Being a phrequent-pheckin-philm-o-phile, it will come as no surprise that I want the power to determine (accurately and 100% of the time) whether a philm is going to be good, bad, or ugly—just from viewing its trailer. Please take note, dear all-powerful-genie, and grant me this straightforwardly (with no bizarre side-effects, which habitually befall those who've oft been granted greed-based desires*) thank you.

Too many of the philms I watched this summer (because their trailers successfully accomplished what they were designed for) were phalures. I bemoan the money I spent to see: 9, which is the phirst to mind, because the animation was wonderful, but it was the only good; the script was bad and the plot ugly. Cold Souls was a miserable pile of shite (Paul Giamatti was his usual good, everything else was mambo-ugly). Adam was phorgettably bland with a heaping side of unmemorable. 500 Days of Summer was unphortunately mediocre (since I, usually, love both Joseph G.-L. and Zooey D.). And X-Men Origins: Wolverine was jam-pack phull of banality.

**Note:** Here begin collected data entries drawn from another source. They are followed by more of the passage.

Properties predicted by machine learning for real and hypothetical materials (not simulated directly).

ML-r2SCAN+rVV10 predicts that the neutral lanthanum vacancy in La$_5$YO$_6$Te$_3$ (Imm2, orthorhombic) (La-rich) has a defect formation enthalpy ΔH$_f$ of 9.14 eV.
ML-r2SCAN meta-GGA predicts that the neutral selenium vacancy in AlSc$_6$Se$_3$ (P2$_1$/m, monoclinic) (Se-rich) has a defect formation enthalpy ΔH$_f$ of 4.20 eV.
ML-r2SCAN meta-GGA predicts that a neutral Sr vacancy in SrTa2O6 (P4/mmm) (Sr-rich) has a defect formation enthalpy ΔH$_f$ of 10.26 eV.
ML-r2SCAN meta-GGA predicts that the neutral nitrogen vacancy in ZrSnW$_2$N$_6$ (P$\bar{3}$, trigonal) (N-rich) has a defect formation enthalpy ΔH$_f$ of 2.19 eV.
ML-r2SCAN+U gives a neutral Fe vacancy in FeCo2O4 (I41/amd) (Fe-rich) a defect formation enthalpy ΔH$_f$ of 2.78 eV.
ML-r2SCAN meta-GGA gives the neutral cobalt vacancy in Ce$_2$Co$_5$B$_2$ (P6$_3$/mmc, hexagonal) (Co-rich) a defect formation enthalpy ΔH$_f$ of 1.40 eV.
ML-r2SCAN meta-GGA gives the neutral oxygen vacancy in La$_4$Gd$_2$Nb$_4$O$_{21}$ (C2/m, monoclinic) (O-rich) a defect formation enthalpy ΔH$_f$ of 0.41 eV.
ML-r2SCAN meta-GGA gives the neutral cadmium vacancy in TlRhCd$_2$ (R3m, rhombohedral) (Cd-rich) a defect formation enthalpy ΔH$_f$ of 0.68 eV.
ML-r2SCAN+rVV10 gives the neutral chlorine vacancy in ZnGd$_6$Cl$_{12}$ (R$\bar{3}$, rhombohedral) (Cl-rich) a defect formation enthalpy ΔH$_f$ of 4.63 eV.
ML-r2SCAN meta-GGA predicts that a neutral Sn vacancy in Ni9SnSi2 (P4/mmm) (Sn-rich) has a defect formation enthalpy ΔH$_f$ of 2.55 eV.
ML-r2SCAN meta-GGA predicts that the neutral oxygen vacancy in ordered AgGa$_{0.5}$Al$_{0.5}$O$_2$ (C2/c, monoclinic) (O-rich) has a defect formation enthalpy ΔH$_f$ of 4.19 eV.
ML-r2SCAN meta-GGA gives the neutral nitrogen vacancy in Er$_3$AlN$_4$ (Cmmm, orthorhombic) (N-rich) a defect formation enthalpy ΔH$_f$ of 3.01 eV.
ML-r2SCAN+U predicts that the neutral cobalt vacancy in BiCoMn$_2$O$_6$ (P1, triclinic) (Co-rich) has a defect formation enthalpy ΔH$_f$ of 2.67 eV.
ML-r2SCAN+rVV10 gives the neutral sulfur vacancy in Ag$_3$CuS$_2$ (R$\bar{3}$m, rhombohedral) (S-rich) a defect formation enthalpy ΔH$_f$ of 1.97 eV.
ML-r2SCAN meta-GGA predicts that the neutral oxygen vacancy in Cd$_2$BeO$_3$ (Cmc2$_1$, orthorhombic) (O-rich) has a defect formation enthalpy ΔH$_f$ of 3.19 eV.
ML-r2SCAN meta-GGA predicts that a neutral Cr vacancy in Cr5O2P (I4/mcm) (Cr-rich) has a defect formation enthalpy ΔH$_f$ of 0.08 eV.
ML-r2SCAN meta-GGA gives the neutral nickel vacancy in NiSn$_7$ (Fm$\bar{3}$m, cubic) (Ni-rich) a defect formation enthalpy ΔH$_f$ of 0.52 eV.
ML-r2SCAN meta-GGA gives the neutral oxygen vacancy in copper chromate (CuCrO$_4$) (P$\bar{1}$, triclinic) (O-rich) a defect formation enthalpy ΔH$_f$ of 2.01 eV.
ML-r2SCAN meta-GGA gives the neutral nitrogen vacancy in Sc$_3$In$_2$N$_4$ (C2/m, monoclinic) (N-rich) a defect formation enthalpy ΔH$_f$ of 1.30 eV.
ML-r2SCAN meta-GGA predicts that the neutral oxygen vacancy in cadmium zirconate (CdZrO$_3$) (R$\bar{3}$, rhombohedral) (O-rich) has a defect formation enthalpy ΔH$_f$ of 5.02 eV.
ML-r2SCAN meta-GGA predicts that the neutral oxygen vacancy in Na$_2$CuO$_2$ (Immm, orthorhombic) (O-rich) has a defect formation enthalpy ΔH$_f$ of 3.20 eV.
ML-r2SCAN meta-GGA predicts that a neutral F vacancy in Rb3Ag2HgF9 (P-3m1) (F-rich) has a defect formation enthalpy ΔH$_f$ of 2.11 eV.
ML-r2SCAN meta-GGA gives the neutral sulfur vacancy in Ag$_3$Sb$_4$S$_8$ (C2/m, monoclinic) (S-rich) a defect formation enthalpy ΔH$_f$ of 0.31 eV.
ML-r2SCAN meta-GGA gives the neutral oxygen vacancy in nickel tantalate (NiTa$_2$O$_6$) (Pbcn, orthorhombic) (O-rich) a defect formation enthalpy ΔH$_f$ of 5.92 eV.
ML-r2SCAN+rVV10 gives the neutral aluminum vacancy in CoIn$_3$Al$_8$Sb$_{12}$ (P1, triclinic) (Al-rich) a defect formation enthalpy ΔH$_f$ of 2.19 eV.
ML-r2SCAN+rVV10 gives a neutral Mg vacancy in MgSnSb2 (I41/amd) (Mg-rich) a defect formation enthalpy ΔH$_f$ of 1.56 eV.
ML-r2SCAN+rVV10 predicts that the neutral antimony vacancy in YSc$_5$Sb$_5$Mo$_2$S$_6$ (Pm, monoclinic) (Sb-rich) has a defect formation enthalpy ΔH$_f$ of 0.82 eV.
ML-r2SCAN meta-GGA predicts that the neutral hydrogen vacancy in hydrogen peroxide (H$_2$O$_2$) (P6$_3$/mmc, hexagonal) (H-rich) has a defect formation enthalpy ΔH$_f$ of 2.76 eV.
ML-r2SCAN meta-GGA predicts that the neutral indium vacancy in Hf$_4$InSi$_3$Sn$_3$B (P$\bar{6}$m2, hexagonal) (In-rich) has a defect formation enthalpy ΔH$_f$ of 0.37 eV.
ML-r2SCAN meta-GGA gives the neutral silver vacancy in Ba$_4$Tl$_3$InAg$_4$F$_{24}$ (Pbca, orthorhombic) (Ag-rich) a defect formation enthalpy ΔH$_f$ of 0.88 eV.
ML-r2SCAN+rVV10 predicts that the neutral selenium vacancy in Tl$_4$Ta$_2$Se$_{11}$ (P$\bar{1}$, triclinic) (Se-rich) has a defect formation enthalpy ΔH$_f$ of 0.62 eV.
ML-r2SCAN meta-GGA predicts that a neutral S vacancy in Nd2SnS (C2/c) (S-rich) has a defect formation enthalpy ΔH$_f$ of 5.16 eV.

Of course there were those I knew ahead of time were going to only deliver phair-to-middling entertainment, and they lived up to those expectations: Adventureland; Drag Me To Hell; Observe and Report; Land of the Lost and Harry Potter and the Half Blood Prince. Although I don't regret spending the money to see them, I feel slightly guilty recalling my pre-awareness of their empty calories.

Some philms, which may have attracted my phunds (directed-by/acted-in by someone I like, or contained a story/plot-type I normally enjoy) but—because their trailers made me suspect bad-to-ugly—I did not see were: The Time Travelers Wife; Brüno; The Brothers Bloom; Terminator Salvation; Transformers: Revenge of the Fallen; Angels & Demons; and Ice Age: Dawn of the Dinosaurs. I still don't regret not seeing these.

There were a few I chose not to see, but suspect were good—alas, their trailers phailed to hook me: Thirst; In the Loop; Tetro; Ponyo; Battle for Terra; and Rudo y Cursi. I will put these on my see-on-dvd list.

And then there were the good few: Inglorious Basterds; Departures; Moon; Is Anybody There?; The Hurt Locker; and the four I mentioned here.

*As In: Mirror mirror on the door, make my dick touch the floor ... and his legs fell off.

These capitalists generally act harmoniously, and in concert, to fleece the people. — Abraham Lincoln (Not referring to the makers of film-trailers, only because films were, as yet, uninvented.)